The last two hours have been rough, indeed downright torturous at times, but a recent turn of events may mean that our long-awaited salvation is finally in sight: The penguins in this kids movie just started a soul train to “Everybody Dance Now” which means the movie will probably be over soon.

Thank fucking God, we were pretty much at our limit with this thing.

Just moments ago, the penguins in this kids movie formed into two parallel lines and began dancing one at a time down the middle to C+C Music Factory’s “Gonna Make You Sweat (Everybody Dance Now),” a sure sign that the seemingly endless barrage of fart jokes and hacky referential humor we’ve been suffering through is finally at its close. As grating as it is to have to watch every last one of these smirking, attitude-heavy penguins doing the Electric Slide or, Christ, fucking flossing down the middle of the Soul Train, the fact that it undeniably means the movie is ending makes it almost a joyful sight. Not joyful in the way the movie might have intended of course, but still, it’s hard to overstate how much better this is making us feel than the scene from earlier in the movie when the sassy rapping Tiffany Haddish penguin performed an utterly unbearable Sir Mix-a-Lot parody called “Baby Got Beak,” or when the cowardly Ed Helms penguin clumsily surfed on a broken-off iceberg shard to escape the jaws of a killer whale while “Wipe Out” blared in the background, or when the penguins did a fashion show to Right Said Fred’s “I’m Too Sexy” and the dorky Josh Gad penguin molted right before taking the runway, leaving him naked and blushing.

Additional supporting evidence seems to confirm that this whole “Everybody Dance Now” thing means the movie is on its way out, such as the brief cutaway shot to the movie’s villain—a polar bear played by Liam Neeson who moved to the South Pole so he could eat the penguins—breakdancing while the secret agent sea lions from the awful Mission: Impossible sequence cheer him on. The polar bear and sea lions had not previously interacted in the movie, so the fact that they’re being shown together here without any effort to contextualize it or establish a relationship seems like a very hopeful sign that the movie’s main plot, if you can call it that, is over. Even more encouraging, the polar bear just painfully flubbed a move and coughed up the beloved elder penguin he ate at the beginning of the movie to kick off the whole conflict, who is shown to be perfectly fine and is now doing the Charleston. That’s definitely something you only do if your movie’s essentially over.

Not a moment too fucking soon.

To be clear, we’re not totally out of the woods yet: The penguins will probably do a bunch of goofy antics around the edge of the screen during the first half of the end credits as a sugary Sia ballad about the importance of being yourself plays.
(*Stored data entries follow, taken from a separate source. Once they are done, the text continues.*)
Simulation summary

r²SCAN+U predicts that CaCoF4 (I41/a) (remark: elastically unstable) has an elastic constant (C11) of 126 GPa, an elastic constant (C12) of 66.4 GPa, an elastic constant (C13) of 34.4 GPa, an elastic constant (C33) of 115 GPa, an elastic constant (C44) of 17.4 GPa and an elastic constant (C66) of -54.9 GPa. r2SCAN gives CaCuP2O7 (P-1) an elastic constant (C24) of 7.5 GPa, an elastic constant (C25) of -1.3 GPa, an elastic constant (C26) of 23.9 GPa, an elastic constant (C34) of 4.2 GPa, an elastic constant (C35) of -15.3 GPa and an elastic constant (C36) of -6.9 GPa.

DFT results

HfTa₃V₈ intermetallic (space group P3m1) by HSE06 → mean density of states in a window of roughly ±0.4 eV centred on EF 0.987 states/eV per atom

## Ni3Al2 (P4/mmm), (001) biaxial strain, ε = +1.5%
PBEsol results
magnetization M: 0.01 Bohr magnetons per atom

## MgAl2CGe (P3m1)
PBE results
average DOS within approximately ±0.2 eV of the Fermi level: 0.200 states/eV per atom

## Ti2WRu3 (Cmmm), -1.5% [100] uniaxial strain
PBE results
a: 4.339 Å
cell parameter along the b axis: 13.27 Å
c: 3.068 Å
density: 10.95 g/cc
nearest-neighbor distance averaged over all atoms: 2.657 Å
minimum first-shell distance around Ti: 2.658 Å

## sigma-nickel(II) pyrophosphate
HSEsol results
remark: not the ground state
calculated bandgap: 4.88 eV

## SiGe (Pmma), (010) biaxial strain, ε = +3%
AM05 results
remark: without LO-TO splitting
highest-frequency Γ mode without LO–TO splitting: 440 cm-1
experimental value: Si0.5Ge0.5 (diamond-type random alloy, Fd-3m): highest zone-centre phonon 490 cm⁻¹ (film, 300 K, Raman scattering)

## AgLiTaNbO6 (R3)
PBE results
remark: doubtful
hole eff. mass (directional harmonic avg.): 1.837 m0

## NbW3Se6Te2, 2D sheet
PBEsol results
calculated bandgap: 0.00 eV

## Ga2CS (P3m1)
PET-OMAD-S (machine-learned potential) results
bulk modulus K: 90 GPa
Cu3Nb2O8 (space group P-1); HSE06 hybrid DFT (remark: without scattering by spins); lattice thermal conductivity κ_a at 300 K (Boltzmann transport, HSE06 hybrid functional): 7.92 W m-1 K-1; lattice thermal conductivity κ_b at 300 K from HSE06 BTE calculations: 7.59 W m-1 K-1; lattice thermal conductivity along the c axis at 300 K (BTE, HSE06): 4.79 W m-1 K-1; average isotopically pure lattice thermal conductivity at 300 K (BTE, HSE06): 6.57 W m-1 K-1; lattice thermal conductivity along the most conductive direction at 300 K from the Boltzmann transport equation with HSE06: 8.89 W m-1 K-1; vs experiment: thermal conductivity 6.1 W/(m K) (polycrystal, 95% dense, 295 K, xenon flash)
MnFe2TiO6 (space group R-3, #148); r2SCAN+U; volume: 10.5 Å³/atom
BaCuScTeSe2 (space group Cmcm); r2SCAN+rVV10 with independent particles and HSE06's gap, where absorption reaches 1 per μm (remark: by direct transitions alone, 0.97 eV above the indirect gap); photon energy at α = 1 × 10⁴ cm⁻¹: 2.03 eV
Y2Ag7O2Br7Cl2 (space group I4/mmm, #139), gap: HSE06, wavelength: 198, period: 103, width: 31, height: 154; Meep, on r2SCAN with the gap of HSE06; wire-grid polarisation extinction ratio for 198 nm light: 43.5 dB; TM transmittance of the wire-grid polarizer at 198 nm: 28 %
HfW2O8 (hafnium tungstate) (space group P-3m1, #164); HSE06 with spin-orbit coupling where it matters, at 300 K; density of states effective mass of holes calculated with the HSE06 hybrid functional: 14.61 m₀
CrBO3 (space group R-3c), temperature: 300, grain: 20; r2SCAN meta-GGA (remark: without scattering by spins); lattice thermal conductivity along the most conductive direction at 300 K (BTE, r2SCAN): 50.76 W m-1 K-1; r2SCAN-BTE orientationally averaged lattice thermal conductivity at 300 K in the isotopically pure limit: 50.12 W m-1 K-1; lattice thermal conductivity along the a axis at 300 K from the Boltzmann transport equation with r2SCAN: 50.76 W m-1 K-1; b-axis lattice thermal conductivity at 300 K from the Boltzmann transport equation with r2SCAN: 50.76 W m-1 K-1; κ_ph ∥ c (300 K, BTE, r2SCAN): 45.52 W m-1 K-1
(01-18)-oriented HgPoS2 surface (space group R-3m, #166); r2SCAN+rVV10 (remark: perhaps lowered by a distortion); surface formation energy: 0.36 J m⁻²
(110)-oriented BaLaGa3O7 surface (space group Cmm2, #35); r2SCAN meta-GGA; surface formation energy: 1.43 J m⁻²
CsAlSb4 (space group Pnma, #62), temperature: 600, bands: hse06, carriers: electrons, doping: 19; phonons at Γ and the response to a field (r2SCAN+rVV10); zero-frequency dielectric constant ε(0) given to AMSET: 11.3; effective polar phonon frequency in energy units: 13 meV
LaAlN2 (space group P3_121, #152); r2SCAN, of the electrons alone, at long wavelengths; optical anisotropy Δn: 0.071; refractive index n: 2.493
ordered Hg0.75Zn0.25S (space group Pmn2_1, #31); r2SCAN+rVV10; lattice thermal conductivity along the a axis at 300 K from the Boltzmann transport equation with r2SCAN: 0.57 W m-1 K-1; b-axis lattice thermal conductivity at 300 K from the Boltzmann transport equation with r2SCAN: 0.50 W m-1 K-1; κ_ph ∥ c (300 K, BTE, r2SCAN): 0.55 W m-1 K-1; phonon mean free path at which the normalized cumulative κ_L reaches 0.5 (BTE with r2SCAN, T = 300 K): 16.0 nm; r2SCAN-BTE orientationally averaged lattice thermal conductivity at 300 K in the isotopically pure limit: 0.54 W m-1 K-1; four-phonon scattering rate of heat-carrying phonons normalized to their total rate at 300 K (Boltzmann equation, r2SCAN functional): 38.0 %
InO (space group I4/mmm); r2SCAN meta-GGA; enthalpy of formation: -1.55 eV atom⁻¹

We’re also probably still on the hook for some final post-credits beat where the snooty french chef the penguins locked in a bathroom halfway through the movie comes back for some kind of limp, half-assed brick joke, but that’s probably as bad as it’ll get. Worst-case scenario that’s another ten minutes until we’re finally rid of these fucking penguins, and ten’s really on the outside here. It’s hard to imagine them being able to stretch all that much further than five.

Man, really glad to finally be seeing the light at the end of the tunnel. There were times when it felt like this movie would never end, but now that the penguins have formed a Soul Train to “Everybody Dance Now,” we can safely say that this whole ordeal is almost behind us. Time to get a goddamn drink.